Steel Resolve


This week’s post is brought to us by intern Lara Norgaard.

As I begin to write this post I’m waiting for the internet to reboot so I can continue uploading document information to Kaeme’s electronic database. At home I would begrudge even the slightest lag in my internet, but one thing I’ve learned here is to let go of my efficiency-oriented impulse to finish work exactly as I’d like to, and to take every delay as an opportunity rather than wasted time. Delays here have led to my favorite conversations with fellow social workers or team members, in learning new clapping games with children, trying my favorite Ghanaian snacks for the first time, or in this case, taking the time to reminisce on the week and write my first Kaeme blog post.

 

In fact this entire morning has been one of reflection. Uploading work here is actually a way for me to consider the past week’s work and remember children and their stories. As I type up information, I recall working through our largest orphanage so far in the trip – it had 41 children and took two days to profile. Before coming to Ghana we learned as a group about the psychological effects of growing up in an orphanage and the signs that children display when they lacked individual adult attention: they are many times aggressively clingy immediately and build deep connections with adults in a matter of days. What was shocking and sobering about this large home was how the children fit the exact description we learned about. Because we spent multiple days there, the kids grew incredibly attached over the course of the profiling process, and even though my job as “tracker” involved overseeing the different jobs in the profiling process rather than spending large amounts of time with children, the kids’ vulnerable need for adult care created connections stronger than I expected. I will always remember one 8-year-old girl, Lily, chasing me to our car after we finished the full day of work. She was begging me to come live with her, for me to ask the social workers we work with to stay an extra day, anything she could think of that would keep me with her. In my head I repeated myself the policy of to making no promises to the children. I had to steel my resolve and be honest with her that I was not coming back, that I couldn’t, but that I would remember her.

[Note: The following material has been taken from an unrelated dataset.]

Simulation summary

Within optB88-vdW, BiSbS$_{3}$ (C2) (+3% biaxial strain in the (001) plane, other dimensions held) is found to have an electron band mass of 0.37 mₑ. h-MgO was studied in PBE, where its lowest zone-center optical phonon frequency (negative if imaginary) equals 287.5 cm⁻¹, its relative permittivity ε$_{r}$ (electronic contribution, averaged over directions) equals 2.977, its orientationally averaged refractive index in the long-wavelength limit equals 1.725 and its birefringence (n$_{e}$ − n$_{o}$) equals 0.006. Experiment gives MgO (Fm-3m) an electronic permittivity of 3 (from n squared) and a refractive index of 1.74 (at 589 nm). Within PBE, BaCaSn2O6 (P4/mmm) (on the lattice of SrCaSn2O6) is found to have a mean nearest-neighbour distance of 2.198 angstrom and an average Ba-site bond length (12 nearest neighbors) of 2.935 angstrom. A sheet of GeBiSbTe4 (-1% biaxial strain in its plane) was studied in PBE (remark: doubtful), where its E$_{vac}$ − E$_{CBM}$ equals 4.17 eV. AlSb was studied in PBE0@PBE, where its theoretical band gap equals 2.37 eV. In the lab, it shows a band gap of 1.6 eV (zincblende, 0 K). ordered Cd$_{0.5}$Hg$_{0.5}$S$_{0.5}$Te$_{0.5}$ (P4/mmm) (at 4.5 GPa) was studied in r2SCAN, where its DOS within ~0.2 eV of E$_{F}$ equals 0.210 states/eV per atom and its average v$_{F}$ equals 8.383 10⁵ m/s. Within PBE, Zr3HfO8 (Amm2) (-2% uniaxial strain along [100]) is found to have an electron band mass of 0.87 mₑ. 2H-SiC (+1.2% biaxial strain in the (10-10) plane) was studied in MEAM (force field), where its mean atomic volume equals 10.5 Å³/atom. When unstrained SiC (P63mc) is measured, the volume is 10.34 Å³/atom (diffraction). Within PBE, cubic Ag2O (Pn-3m) (+2.4% shear strain between [001] and [110]) is found to have an E$_{strain}$ of 0.041 meV atom⁻¹ and a τ of -0.002 GPa. Within TASK, ZrGeO$_{4}$ (P4/nbm) (remark: doubtful) is found to have a hole eff. mass (directional harmonic avg.) of 2.014 mₑ. Within PBEsol, In2GaAlSbAs3 (Cm) is found to have a mean atomic volume of 26.9 Å³/atom. HfTa$_{2}$C$_{3}$ (Immm) was studied in PET-OMAD-S (machine-learned potential), where its E$_{form}$ equals -0.84 eV atom⁻¹. GeSi$_{2}$O$_{6}$ (C222) (-0.5% uniaxial strain along [001]) was studied in LDA, where its electron band mass equals 0.54 mₑ. hcp Ag (+1.5% biaxial strain in the (11-20) plane) was studied in r²SCAN+D3(BJ), where its DOS within ~0.2 eV of E$_{F}$ equals 0.275 states/eV per atom and its average v$_{F}$ equals 13.98 10⁵ m/s. Within HSE06@PBE, PbSbS$_{2}$Br (C2/m) (+1% uniaxial strain along [100]) is found to have a theoretical minimum direct band gap of 2.051 eV. Ru3Ti (Immm) was studied in PET-MAD-S 1.6 (machine-learned potential), where its mean atomic volume equals 14.1 Å³/atom. W$_{2}$Ag (Fmmm) (-0.75% uniaxial strain along [100]) was studied in PBE, where its DOS within ~0.2 eV of E$_{F}$ equals 0.727 states/eV per atom, its average v$_{F}$ equals 4.914 10⁵ m/s, its E$_{strain}$ equals 0.627 meV atom⁻¹ and its uniaxial stress (tension positive) equals -1.343 GPa. Hg$_{2}$O (Pn$\bar{3}$m) was studied in PBE+U, where its mean atomic volume equals 24.4 Å³/atom. La$_{2}$YAl$_{3}$O$_{9}$ (P$\bar{3}$m1) was studied in r2SCAN, where its a-axis lattice constant equals 5.310 angstrom, its unit-cell edge length c equals 6.496 angstrom, its mass density equals 6.193 g/cc, its mean nearest-neighbour distance equals 2.026 angstrom, its shortest O nearest-neighbour distance equals 1.874 angstrom and its longest O–neighbour distance in the first coordination sphere equals 1.880 angstrom. Within PBE+D3(BJ), SnPtS$_{4}$ (P2/m) (at 1 GPa) is found to have a longest Sn–neighbour distance in the first coordination sphere of 2.576 angstrom and a volume change of -2.872 %. Mo2Cu (P-3m1) was studied in PBE (remark: doubtful: it includes the strain energy of another functional's geometry), where its E$_{form}$ equals 0.38 eV atom⁻¹. Within rev-vdW-DF2, CuBiOCl$_{2}$ (Cmcm) is found to have a mean atomic volume of 18.9 Å³/atom. rock-salt BaS (Fm-3m) was studied in GW (G₀W₀@PBE), where its theoretical minimum direct band gap equals 3.703 eV. Measurements on BaS (Fm-3m) find a smallest direct gap of 3.94 eV (NaCl structure, 2 K, at X). Within PET-OMat-S+D3(BJ) (machine-learned potential), In$_{2}$SbI (P6$_{3}$mc) (+2% biaxial strain in the (0001) plane, other dimensions held) is found to have an E$_{strain}$ of 4.622 meV atom⁻¹ and a mean biaxial stress (tension positive) of 0.893 GPa. Within SevenNet-0 (machine-learned potential), LaBiSc2O6 (P-3m1) (remark: without LO-TO splitting) is found to have an ω$_{max}$(Γ) of 680 cm⁻¹. LaVZn2 (P4/mmm) (on the lattice of LaMnZn2) was studied in WC, where its theoretical band gap equals 0.00 eV. Within PET-OMAD-S (machine-learned potential), ordered W$_{0.5}$Mo$_{0.5}$ (C2/m) (+0.5% uniaxial strain along [010]) is found to have a mean atomic volume of 15.6 Å³/atom. Sr2SeSO2 (R3m) was studied in r2SCAN, where its theoretical minimum direct band gap equals 0.888 eV. Within WC, Si$_{3}$C$_{5}$ (P$\bar{4}$3m) (-0.75% biaxial strain in the (001) plane) is found to have a lowest zone-center optical phonon frequency (negative if imaginary) of 376.6 cm⁻¹. Tl$_{2}$N$_{2}$O$_{3}$S$_{3}$ (Pm) was studied in PBEsol, where its hole eff. mass (directional harmonic avg.) equals 1.016 mₑ. ZnSiN$_{2}$ (R3m) (-2.4% biaxial strain in the (0001) plane) was studied in GW (G₀W₀@PBE), where its theoretical band gap equals 2.08 eV. Within PBE, Li$_{8}$GeO$_{6}$ (R$\bar{3}$) (+1.6% biaxial strain in the (0001) plane) is found to have an electron band mass of 0.65 mₑ.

I knew before arriving that such experiences would be part of this job, but I always assumed that they would be isolated to abusive homes. This orphanage was not physically neglectful as far as I could tell from the information we gathered; indeed, I got the impression that it was one of the orphanages with more documentation of children and general funding than many of the others we had visited. As we drove away from the home I realized that despite best intentions, the orphanage couldn’t provide what a family does. I was also pushed to acknowledge the uncomfortable truth that the connection I built and then ruptured with children may have led kids like Lily to relive the trauma of being left by family. This is one ramification of the work I am doing, but I also now understand how working towards reform rather than simply volunteering in orphanages is a way to start preventing the emotional pain I witnessed.

 

After such a fully challenging week of work we had a weekend trip and I found myself standing at the top of the most incredible waterfall I’ve ever seen, looking out onto the pure, uninterrupted green of Ghanaian foliage. As I walked down the path to rejoin the group I remember inhaling the humid air and thinking that each moment here – whether with kids like Lily, exploring a drastically new environment like the waterfall, or even just doing paperwork on a Sunday morning – continues to help me grow in my understanding of the world.  Here’s to four more weeks of those moments.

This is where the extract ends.